• WHAT TO DO
From the line with "0 0 -2.2886" onward, reproduce each line of the entries exactly, ending at the last one, and add nothing.

(Stored entries)
Relaxed structures: bilayer MoCdTeO6

The layers stand free in vacuum.

One layer alone (2 Cd, 2 Mo, 12 O and 2 Te atoms), relaxed in r2SCAN+rVV10:
18
Lattice="5.2584 0 0 0 5.2584 0 0 0 32.4" pbc="T T F"
O 1.668 0.961 16.823
O 3.59 4.298 16.823
Mo 2.629 0 17.854
Te 0 2.629 18.351
O 3.786 1.157 18.765
O 1.473 4.102 18.765
O 1.019 1.61 19.574
O 4.24 3.648 19.574
Cd 0 0 20.7
Cd 2.629 2.629 20.7
O 3.648 1.019 21.827
O 1.61 4.24 21.827
O 1.157 1.473 22.635
O 4.102 3.786 22.635
Te 2.629 0 23.049
Mo 0 2.629 23.546
O 4.298 1.668 24.577
O 0.961 3.59 24.577
Relaxed structures: GeI2

In a sheet of GeI2, every Ge atom was replaced by Cd or Sn. Each began in the structure of GeI2, and the atoms and the in-plane lattice relaxed within its symmetry.

A sheet of SnI2, relaxed in PBE (VASP):
3
Lattice="4.5772 0 0 -2.2886 3.964 0 0 0 16.6963" pbc="T T F"
I 0 2.643 6.504
Sn 0 0 8.348
I 2.289 1.321 10.193

A sheet of SnI2, held on the lattice of GeI2, relaxed in PBE (VASP):
3
Lattice="4.2986 0 0 -2.1493 3.7227 0 0 0 16.5413" pbc="T T F"
I 0 2.482 6.279
Sn 0 0 8.271
I 2.149 1.241 10.263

• YOUR RESPONSE
Lattice="4.5772 0 0 -2.2886 3.964 0 0 0 16.6963" pbc="T T F"
I 0 2.643 6.504
Sn 0 0 8.348
I 2.289 1.321 10.193

A sheet of SnI2, held on the lattice of GeI2, relaxed in PBE (VASP):
3
Lattice="4.2986 0 0 -2.1493 3.7227 0 0 0 16.5413" pbc="T T F"
I 0 2.482 6.279
Sn 0 0 8.271
I 2.149 1.241 10.263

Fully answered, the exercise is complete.